Wolfe proposed that the question we should in fact be asking ourselves is not ‘Can they suffer?’, but ‘Can they flourish?’, i.e. rather than ‘inviting everybody into the boat’, something comes into focus when we start thinking about a living being’s potential to flourish, to thrive, and what it means for us to take away that potentiality when we kill/capture/otherwise maim an animal. Clearly (I’m not going to say arguably, who would argue it?), a carrot has less ability to ‘flourish’ than a macaque, and a dragon fly has less ability to ‘flourish’ than a human being. A hierarchy of sorts emerges.

This line of thought was picked up seamlessly by philosopher and psychologist Vinciane Despret, in her talk ‘Experimenting with Politics and Happiness – through Sheep, Cows, and Pigs’, which featured a short film about primatologist Thelma Rowell. Rowell, who after thirty years of studying apes had grown sick of the automatic distinction that humans tend to make between primates and the rest of the animal kingdom, went off to study the interactions of sheep, and assures us that they can live unexpectedly complex and rewarding social lives, if only we would let them survive long enough to develop them (the scope for social interaction with others of one’s species can surely be considered an important indicator of the ability to flourish).

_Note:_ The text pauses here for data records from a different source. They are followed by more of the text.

| 7.6 | 0.001 | 0.027 | 0.000 | 0.000 | 0.000 | 0.000 | 0.001 | 0.000 | 0.090 | 0.000 | 44.5 | 0.242 |
| 7.8 | 0.000 | 0.006 | 0.000 | 0.000 | 0.000 | 0.000 | 0.000 | 0.000 | 0.021 | 0.000 | 22 | 0.119 |
| 8.0 | 0.000 | 0.000 | 0.000 | 0.000 | 0.000 | 0.000 | 0.000 | 0.000 | 0.001 | 0.000 | 6.66 | 0.036 |
| 20.4 | 0.002 | 0.000 | 0.000 | 0.000 | 0.000 | 0.000 | 0.000 | 0.000 | 0.000 | 0.000 | 20.6 | 0.437 |
| 20.6 | 0.028 | 0.000 | 0.000 | 0.000 | 0.000 | 0.000 | 0.000 | 0.001 | 0.001 | 0.000 | 60.5 | 1.28 |
| 20.8 | 0.088 | 0.001 | 0.000 | 0.000 | 0.000 | 0.000 | 0.001 | 0.002 | 0.002 | 0.001 | 109 | 2.32 |
| 21.0 | 0.090 | 0.001 | 0.000 | 0.000 | 0.000 | 0.000 | 0.001 | 0.002 | 0.002 | 0.001 | 146 | 3.1 |
| 21.2 | 0.092 | 0.001 | 0.000 | 0.000 | 0.000 | 0.000 | 0.001 | 0.002 | 0.002 | 0.001 | 214 | 4.53 |
| 21.4 | 0.149 | 0.001 | 0.000 | 0.002 | 0.000 | 0.001 | 0.001 | 0.002 | 0.003 | 0.001 | 429 | 9.07 |
| 21.6 | 0.532 | 0.001 | 0.000 | 0.011 | 0.001 | 0.005 | 0.001 | 0.007 | 0.008 | 0.002 | 824 | 17.4 |
| 21.8 | 0.884 | 0.002 | 0.000 | 0.015 | 0.002 | 0.007 | 0.003 | 0.011 | 0.013 | 0.004 | 1210 | 25.6 |
| 22.0 | 0.947 | 0.002 | 0.001 | 0.007 | 0.004 | 0.004 | 0.005 | 0.012 | 0.014 | 0.004 | 1400 | 29.6 |
| 22.2 | 0.908 | 0.002 | 0.002 | 0.007 | 0.014 | 0.004 | 0.005 | 0.009 | 0.012 | 0.003 | 1400 | 29.8 |
| 22.4 | 0.870 | 0.003 | 0.003 | 0.011 | 0.024 | 0.005 | 0.005 | 0.007 | 0.008 | 0.002 | 1290 | 27.4 |
| 22.6 | 0.718 | 0.002 | 0.003 | 0.011 | 0.021 | 0.005 | 0.006 | 0.005 | 0.005 | 0.002 | 1070 | 22.7 |
| 22.8 | 0.451 | 0.001 | 0.007 | 0.004 | 0.010 | 0.002 | 0.004 | 0.003 | 0.003 | 0.001 | 781 | 16.7 |
| 23.0 | 0.325 | 0.001 | 0.011 | 0.001 | 0.002 | 0.001 | 0.004 | 0.002 | 0.001 | 0.000 | 519 | 11.2 |
| 23.2 | 0.178 | 0.001 | 0.005 | 0.000 | 0.001 | 0.000 | 0.003 | 0.001 | 0.001 | 0.000 | 297 | 6.47 |
| 23.4 | 0.037 | 0.000 | 0.001 | 0.000 | 0.000 | 0.000 | 0.001 | 0.000 | 0.000 | 0.000 | 126 | 2.75 |
| 23.6 | 0.002 | 0.000 | 0.000 | 0.000 | 0.000 | 0.000 | 0.000 | 0.000 | 0.000 | 0.000 | 35 | 0.764 |

The peaks at 1.5 keV are below. A peak's place in LAK is the energy that has the same share of the electrons above it.

| Phase | Binding energy (eV) | In LAK (eV) | Height (b/eV per atom) | Made of |
| --- | --- | --- | --- | --- |
| S9 | 1.2 ± 0.1 | 1.3 | 226 | F p 68%, Co d 27% |
| S9 | 4.1 ± 0.1 | 4.2 | 179 | F p 40%, Co d 32% |
| S9 | 6.7 ± 0.2 | 6.9 | 252 | Co d 91% |
| S9 | 22.1 ± 0.7 | 22.8 | 1420 | F s 98% |

### CoF3, a competing phase

In r²SCAN, on a 9×11×9 mesh, the Fermi level is at 0.8055 eV. The settings and the last cycles are below, and then, as a sample of VASP's projections, those of the highest filled band of spin up at the first k-point. The atoms are 6 F, 2 Co, in that order.

```
ENCUT = 500
ISMEAR = 0
SIGMA = 0.1
ISPIN = 2
METAGGA = R2SCAN
LORBIT = 1
RWIGS = 0.85 1.26

       N       E                     dE             d eps       ncg     rms          rms(c)
DAV:  18    -0.640895143832E+02    0.11988E-04   -0.16685E-04150352   0.719E-01    0.153E-02
DAV:  19    -0.640895087538E+02    0.56294E-05   -0.10436E-05 67216   0.177E-01
   1 F= -.64089509E+02 E0= -.64087229E+02  d E =-.455871E-02  mag=     7.9999

band    42 # energy    0.36961910 # occ.  1.00000000
ion      s     py     pz     px    dxy    dyz    dz2    dxz  x2-y2  fy3x2   fxyz   fyz2    fz3   fxz2   fzx2    fx3    tot
    1  0.000  0.021  0.051  0.065  0.000  0.000  0.000  0.000  0.000  0.000  0.000  0.000  0.000  0.000  0.000  0.000  0.137
    2  0.000  0.001  0.001  0.000  0.000  0.000  0.000  0.000  0.000  0.000  0.000  0.000  0.000  0.000  0.000  0.000  0.002
    3  0.000  0.015  0.039  0.050  0.000  0.000  0.000  0.000  0.000  0.000  0.000  0.000  0.000  0.000  0.000  0.000  0.105
    4  0.000  0.021  0.051  0.065  0.000  0.000  0.000  0.000  0.000  0.000  0.000  0.000  0.000  0.000  0.000  0.000  0.137
    5  0.000  0.001  0.001  0.000  0.000  0.000  0.000  0.000  0.000  0.000  0.000  0.000  0.000  0.000  0.000  0.000  0.002
    6  0.000  0.015  0.039  0.050  0.000  0.000  0.000  0.000  0.000  0.000  0.000  0.000  0.000  0.000  0.000  0.000  0.105
    7  0.000  0.000  0.000  0.000  0.008  0.027  0.000  0.121  0.068  0.000  0.000  0.000  0.000  0.000  0.000  0.000  0.225
    8  0.000  0.000  0.000  0.000  0.022  0.058  0.000  0.090  0.054  0.000  0.000  0.000  0.000  0.000  0.000  0.000  0.225
tot    0.000  0.075  0.183  0.230  0.031  0.085  0.000  0.212  0.122  0.000  0.000  0.000  0.000  0.000  0.000  0.000  0.938
```

In LAK, on a 9×11×9 mesh, the Fermi level is at 1.2731 eV. The settings and the last cycles are below, and then, as a sample of VASP's projections, those of the highest filled band of spin up at the first k-point. The atoms are 6 F, 2 Co, in that order.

                                         Picture Source

Despret believes vehemently that the question is not ‘Can they suffer?’, but ‘Can they be happy?’ She argues that people who rely on Bentham’s original observation for moral guidance are taking almost as Cartesian a position as the followers of Descartes themselves (contentious, I know), in that they are still treating the animal as a recipient, or a reactor, rather than an active subject – an actor. So the question ‘Can they be happy?’ places the animal solidly in an autonomous position in which it has the power to fulfil itself. Furthermore, the way that an animal becomes happy is through interacting with things that interest them, and, when a being is interested in something, they become interesting.

To summarise. Once we observe an animal’s capacity to be interested, they become interesting. Once they become interesting, we finally understand what we take away from them when we keep them tethered in a stall all their lives. People who work in highly intensive farms do not find the pigs interesting, because the pigs aren’t interesting…they have nothing to interest them. The potential to flourish is present, but is denied. The potential to be happy is present, but is denied.
We might all have opinions about which of these questions is the most pressing. Having interviewed several farmers in the past, I am confident in saying that most of those farmers would confirm that ‘their’ animals have the ability to suffer, and to be happy, in the same way that they told me how clever their favourite ewe was, how bonded their sheep families were with each other, how much joy their cows expressed when let into the fields for the first time after winter. To those farmers there is no question; it’s all self evident. But when the time comes those same animals are still sent to slaughter, because that’s the way it works.

All three questions are not intended simply to be the objects of philosophical ruminating. They are political questions, relating to the governance of the very weak by the very powerful. We kind of, sort of, pretty much know that the way we are governing is wrong. So…how should we treat animals?